## Goal of the exercise
List, in order, every timestamp given in the transcript on priests, mourning and marriage, along with the name of the speaker it belongs to.

Document extract Start Marker

Adam Mintz [00:11:45]:
Can you imagine the Pope going to the local supermarket in Rome? I mean, that would be terrible for the image of the Pope. That is the same thing here. It’s the optics are bad, but I
Geoffrey Stern [00:11:58]:
think it’s not simply the optics of going to the corner Marcolet, the grocery store. It’s the optics of participating in this amazingly disruptive event. I think what I’m taking away this year from these verses is it’s not simply about maybe he might touch the dead person and become tamey. It goes more than that in the Pasuk. It goes more than that because it says he shouldn’t go through the shaving of his head, he shouldn’t go through the mourning motions. And in the Talmud, Rabbi Meir accentuates that by saying he shouldn’t be seen at the funeral. He has this desire to see his father, his mother being buried, but he cannot be seen doing that. Because I think the optics, to use your wor, Rabbi, is the optics have to be that he’s not touched by death, that his life is going on. And that struck me a lot this year.
Adam Mintz [00:12:59]:
Life, you know, the temple is the opposite of death, because the temple is supposed to give life. And if the Cohen Godel is supposed to be in the temple, he can’t come in contact with death. It’s fascinating.
Geoffrey Stern [00:13:12]:
So in thetora.com it does kind of see the uniqueness of combining these two sets of laws. The laws of mourning and. And impurity provided by death and marriage. It says immediately following the laws restricting contact with the dead are the laws about maintaining the priest and his family holiness with respect to marriage. This is followed by laws for the high priest in the same order. So there’s no question that these two first kind of paragraphs are situ it together and start one thinking. Some suggest lineal purity is a rationale only for the restrictions on the high priest who must marry a virgin. This is supported by the motive clause that he shall not profane his seed among his kids. However, this consideration does not justify the blanket prohibition of a widow. The priest could simply wait a fixed amount of time. So what we’re finding, especially amongst the moderns, is they’re trying to figure out they can maybe understand the thing about mourning, but the thing about not marrying. So you could say not marrying a virgin. There’s a lot to be made of in ancient society in general about a woman who’s special just for you, who hasn’t been defiled hasn’t been touched. And that’s why he says you could understand this to be that, that the Cohen has to marry up. He can’t marry used goods. But that doesn’t explain necessarily a widow or some of the other things. Maybe it does, maybe it doesn’t. But the commentaries are struggling over this. There are some scholars who talk about a profane woman is a cultic prostitute, not just any prostitute. And one of the commentary said not quite clear why a cultic prostitute should be less problematic than an ordinary prostitute. But bringing in a avodah zora always ups the ante. But again, they’re trying to figure this out. They’re trying to understand why these women are clearly okay for Israelite and not okay for a cohen.

Document extract End Marker
Raw data Start Marker

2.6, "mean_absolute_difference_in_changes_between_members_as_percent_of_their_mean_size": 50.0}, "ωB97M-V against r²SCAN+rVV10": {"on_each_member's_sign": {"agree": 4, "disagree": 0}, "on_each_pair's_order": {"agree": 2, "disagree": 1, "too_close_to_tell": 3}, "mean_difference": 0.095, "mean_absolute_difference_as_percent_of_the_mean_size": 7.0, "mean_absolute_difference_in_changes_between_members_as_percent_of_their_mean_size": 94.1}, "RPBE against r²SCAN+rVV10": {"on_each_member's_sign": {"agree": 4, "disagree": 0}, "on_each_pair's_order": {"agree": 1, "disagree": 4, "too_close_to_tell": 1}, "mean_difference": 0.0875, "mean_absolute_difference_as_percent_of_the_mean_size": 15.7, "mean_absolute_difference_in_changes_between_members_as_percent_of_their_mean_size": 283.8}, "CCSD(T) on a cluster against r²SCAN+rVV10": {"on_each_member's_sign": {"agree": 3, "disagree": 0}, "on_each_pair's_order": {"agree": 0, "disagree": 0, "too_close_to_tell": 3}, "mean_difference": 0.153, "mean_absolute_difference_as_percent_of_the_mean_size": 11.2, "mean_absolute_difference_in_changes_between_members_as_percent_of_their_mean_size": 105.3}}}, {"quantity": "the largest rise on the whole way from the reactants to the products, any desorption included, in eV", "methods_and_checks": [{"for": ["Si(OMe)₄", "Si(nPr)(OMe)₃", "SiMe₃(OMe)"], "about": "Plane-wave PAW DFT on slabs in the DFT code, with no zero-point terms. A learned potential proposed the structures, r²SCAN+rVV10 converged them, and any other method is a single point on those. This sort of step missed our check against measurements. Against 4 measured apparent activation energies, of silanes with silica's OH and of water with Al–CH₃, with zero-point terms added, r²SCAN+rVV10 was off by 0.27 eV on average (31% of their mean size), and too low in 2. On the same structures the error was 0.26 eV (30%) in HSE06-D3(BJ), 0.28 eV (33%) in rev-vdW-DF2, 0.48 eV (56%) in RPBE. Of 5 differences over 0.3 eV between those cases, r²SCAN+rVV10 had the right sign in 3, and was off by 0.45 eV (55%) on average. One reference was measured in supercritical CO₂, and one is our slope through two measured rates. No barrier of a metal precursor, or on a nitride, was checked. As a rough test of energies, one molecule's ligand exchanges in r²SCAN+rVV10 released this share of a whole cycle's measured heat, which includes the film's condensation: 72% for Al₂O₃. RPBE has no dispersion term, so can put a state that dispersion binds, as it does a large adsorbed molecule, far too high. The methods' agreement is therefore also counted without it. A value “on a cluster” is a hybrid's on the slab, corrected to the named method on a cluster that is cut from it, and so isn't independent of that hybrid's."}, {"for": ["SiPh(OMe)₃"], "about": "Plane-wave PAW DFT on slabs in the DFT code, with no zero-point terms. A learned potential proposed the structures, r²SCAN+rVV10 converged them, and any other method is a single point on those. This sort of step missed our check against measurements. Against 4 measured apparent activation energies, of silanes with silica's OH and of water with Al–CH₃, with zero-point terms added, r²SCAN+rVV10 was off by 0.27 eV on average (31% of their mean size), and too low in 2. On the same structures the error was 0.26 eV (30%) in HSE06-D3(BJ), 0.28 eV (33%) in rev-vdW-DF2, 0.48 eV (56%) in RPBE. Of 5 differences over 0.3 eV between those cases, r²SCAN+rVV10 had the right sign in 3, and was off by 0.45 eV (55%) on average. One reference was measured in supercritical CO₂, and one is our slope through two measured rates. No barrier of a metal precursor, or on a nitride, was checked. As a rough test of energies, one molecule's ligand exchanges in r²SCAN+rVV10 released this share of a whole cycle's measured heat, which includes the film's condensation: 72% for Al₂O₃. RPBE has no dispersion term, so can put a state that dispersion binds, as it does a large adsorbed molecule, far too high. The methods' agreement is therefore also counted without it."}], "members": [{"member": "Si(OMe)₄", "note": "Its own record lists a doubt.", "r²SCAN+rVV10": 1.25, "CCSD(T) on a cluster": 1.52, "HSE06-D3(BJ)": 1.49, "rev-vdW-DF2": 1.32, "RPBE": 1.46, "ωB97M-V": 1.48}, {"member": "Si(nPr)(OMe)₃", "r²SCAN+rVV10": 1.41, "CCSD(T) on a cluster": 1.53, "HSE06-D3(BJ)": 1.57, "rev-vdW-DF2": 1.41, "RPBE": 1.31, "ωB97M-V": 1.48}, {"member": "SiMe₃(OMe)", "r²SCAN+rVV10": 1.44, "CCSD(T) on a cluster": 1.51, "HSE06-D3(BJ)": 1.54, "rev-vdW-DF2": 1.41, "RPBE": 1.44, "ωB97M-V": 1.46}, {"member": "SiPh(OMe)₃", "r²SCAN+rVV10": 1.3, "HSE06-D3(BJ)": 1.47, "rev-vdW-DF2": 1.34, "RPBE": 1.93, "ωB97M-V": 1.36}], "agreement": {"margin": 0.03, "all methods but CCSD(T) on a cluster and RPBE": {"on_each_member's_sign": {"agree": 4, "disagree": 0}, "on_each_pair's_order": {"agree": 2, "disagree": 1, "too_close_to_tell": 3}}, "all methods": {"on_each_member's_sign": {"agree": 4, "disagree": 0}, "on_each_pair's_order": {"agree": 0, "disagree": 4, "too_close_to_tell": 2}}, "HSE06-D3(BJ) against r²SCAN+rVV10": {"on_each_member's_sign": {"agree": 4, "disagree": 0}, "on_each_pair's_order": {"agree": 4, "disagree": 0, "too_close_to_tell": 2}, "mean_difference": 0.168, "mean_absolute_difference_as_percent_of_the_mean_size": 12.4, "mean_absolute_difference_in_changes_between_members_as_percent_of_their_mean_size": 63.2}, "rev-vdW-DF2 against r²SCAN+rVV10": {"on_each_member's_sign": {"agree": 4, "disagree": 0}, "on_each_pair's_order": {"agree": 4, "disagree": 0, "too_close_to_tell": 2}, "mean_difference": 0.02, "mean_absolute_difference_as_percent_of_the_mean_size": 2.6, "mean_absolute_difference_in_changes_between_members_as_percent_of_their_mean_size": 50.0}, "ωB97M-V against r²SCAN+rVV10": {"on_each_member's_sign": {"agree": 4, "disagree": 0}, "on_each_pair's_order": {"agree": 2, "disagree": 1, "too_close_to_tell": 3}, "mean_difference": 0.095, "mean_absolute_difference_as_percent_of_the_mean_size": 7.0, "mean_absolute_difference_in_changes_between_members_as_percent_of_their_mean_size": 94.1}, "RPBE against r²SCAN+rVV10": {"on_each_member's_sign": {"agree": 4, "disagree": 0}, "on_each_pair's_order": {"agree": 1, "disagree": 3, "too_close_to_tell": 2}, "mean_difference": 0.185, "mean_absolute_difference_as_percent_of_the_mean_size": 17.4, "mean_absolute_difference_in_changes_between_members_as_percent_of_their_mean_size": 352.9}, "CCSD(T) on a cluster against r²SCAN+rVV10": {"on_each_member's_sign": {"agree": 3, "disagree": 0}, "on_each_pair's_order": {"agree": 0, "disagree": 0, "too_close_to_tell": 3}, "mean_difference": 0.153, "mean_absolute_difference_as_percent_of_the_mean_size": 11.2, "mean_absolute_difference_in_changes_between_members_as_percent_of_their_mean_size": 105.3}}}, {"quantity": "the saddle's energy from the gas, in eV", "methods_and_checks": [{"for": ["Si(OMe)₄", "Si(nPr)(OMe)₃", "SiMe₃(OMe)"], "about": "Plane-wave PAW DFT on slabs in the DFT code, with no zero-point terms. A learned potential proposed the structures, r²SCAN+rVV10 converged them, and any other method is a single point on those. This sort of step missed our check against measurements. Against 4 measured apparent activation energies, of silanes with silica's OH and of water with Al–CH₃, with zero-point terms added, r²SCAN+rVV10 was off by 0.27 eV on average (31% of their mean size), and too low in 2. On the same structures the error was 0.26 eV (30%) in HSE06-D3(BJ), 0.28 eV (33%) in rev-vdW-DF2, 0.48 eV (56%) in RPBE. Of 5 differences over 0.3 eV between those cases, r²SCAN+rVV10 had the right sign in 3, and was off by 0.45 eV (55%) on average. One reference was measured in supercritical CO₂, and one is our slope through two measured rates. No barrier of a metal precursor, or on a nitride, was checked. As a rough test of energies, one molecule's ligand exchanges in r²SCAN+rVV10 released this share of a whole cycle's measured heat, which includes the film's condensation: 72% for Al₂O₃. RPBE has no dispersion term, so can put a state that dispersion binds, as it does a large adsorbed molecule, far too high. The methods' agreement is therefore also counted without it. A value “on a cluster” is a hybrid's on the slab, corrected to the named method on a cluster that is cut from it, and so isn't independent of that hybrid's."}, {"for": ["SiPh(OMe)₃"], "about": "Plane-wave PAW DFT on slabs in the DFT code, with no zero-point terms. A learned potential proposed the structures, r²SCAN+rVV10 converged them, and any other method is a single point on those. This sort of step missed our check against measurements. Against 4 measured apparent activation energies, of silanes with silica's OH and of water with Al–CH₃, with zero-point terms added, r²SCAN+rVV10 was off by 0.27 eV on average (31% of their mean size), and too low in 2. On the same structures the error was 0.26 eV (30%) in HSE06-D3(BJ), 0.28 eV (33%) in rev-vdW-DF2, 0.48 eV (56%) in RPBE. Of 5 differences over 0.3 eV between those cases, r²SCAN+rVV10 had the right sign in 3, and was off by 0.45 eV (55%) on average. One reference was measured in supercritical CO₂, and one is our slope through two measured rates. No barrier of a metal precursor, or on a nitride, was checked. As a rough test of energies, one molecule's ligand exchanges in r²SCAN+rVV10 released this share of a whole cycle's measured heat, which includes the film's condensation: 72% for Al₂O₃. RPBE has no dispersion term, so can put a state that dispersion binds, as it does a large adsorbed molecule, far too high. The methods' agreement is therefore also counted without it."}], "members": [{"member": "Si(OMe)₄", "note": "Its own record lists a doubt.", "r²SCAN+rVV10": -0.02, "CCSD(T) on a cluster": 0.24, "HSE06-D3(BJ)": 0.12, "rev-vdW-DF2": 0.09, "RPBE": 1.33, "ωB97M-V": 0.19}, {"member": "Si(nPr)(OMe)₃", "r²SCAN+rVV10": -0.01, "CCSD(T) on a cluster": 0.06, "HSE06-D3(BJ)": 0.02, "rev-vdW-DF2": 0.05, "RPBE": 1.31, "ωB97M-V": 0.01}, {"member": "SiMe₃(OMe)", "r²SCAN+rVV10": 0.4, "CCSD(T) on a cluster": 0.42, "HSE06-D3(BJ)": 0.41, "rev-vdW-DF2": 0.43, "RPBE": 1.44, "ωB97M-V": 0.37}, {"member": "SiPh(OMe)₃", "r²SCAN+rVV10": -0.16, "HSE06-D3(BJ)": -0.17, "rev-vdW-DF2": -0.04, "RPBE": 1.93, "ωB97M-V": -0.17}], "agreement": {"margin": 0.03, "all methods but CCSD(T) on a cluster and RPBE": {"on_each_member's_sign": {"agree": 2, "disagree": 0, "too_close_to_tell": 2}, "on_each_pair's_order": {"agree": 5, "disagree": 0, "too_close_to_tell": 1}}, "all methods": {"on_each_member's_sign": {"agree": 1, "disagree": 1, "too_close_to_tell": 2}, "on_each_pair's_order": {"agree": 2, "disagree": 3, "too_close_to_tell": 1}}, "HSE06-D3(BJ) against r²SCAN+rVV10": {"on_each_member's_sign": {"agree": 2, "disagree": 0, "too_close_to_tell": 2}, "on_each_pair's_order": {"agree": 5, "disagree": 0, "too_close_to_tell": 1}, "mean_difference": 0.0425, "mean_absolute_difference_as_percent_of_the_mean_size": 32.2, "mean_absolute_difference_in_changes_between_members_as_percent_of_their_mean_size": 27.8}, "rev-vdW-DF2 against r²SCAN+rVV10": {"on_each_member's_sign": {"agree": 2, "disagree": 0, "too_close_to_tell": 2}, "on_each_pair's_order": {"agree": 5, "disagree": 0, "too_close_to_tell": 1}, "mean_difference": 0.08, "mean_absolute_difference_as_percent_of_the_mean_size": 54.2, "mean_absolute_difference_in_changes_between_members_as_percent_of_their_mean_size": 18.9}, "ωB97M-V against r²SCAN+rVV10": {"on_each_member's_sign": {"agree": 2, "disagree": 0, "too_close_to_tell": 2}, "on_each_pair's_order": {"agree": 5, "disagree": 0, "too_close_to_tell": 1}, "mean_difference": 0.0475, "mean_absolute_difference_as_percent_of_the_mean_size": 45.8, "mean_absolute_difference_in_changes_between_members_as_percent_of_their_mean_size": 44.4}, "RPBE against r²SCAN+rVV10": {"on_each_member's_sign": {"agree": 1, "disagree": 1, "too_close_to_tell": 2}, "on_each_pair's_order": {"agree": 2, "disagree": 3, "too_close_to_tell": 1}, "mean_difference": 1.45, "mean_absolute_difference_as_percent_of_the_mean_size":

Raw data End Marker

## Task answer
00:11:45, Adam Mintz
00:11:58, Geoffrey Stern
00:12:59, Adam Mintz
00:13:12, Geoffrey Stern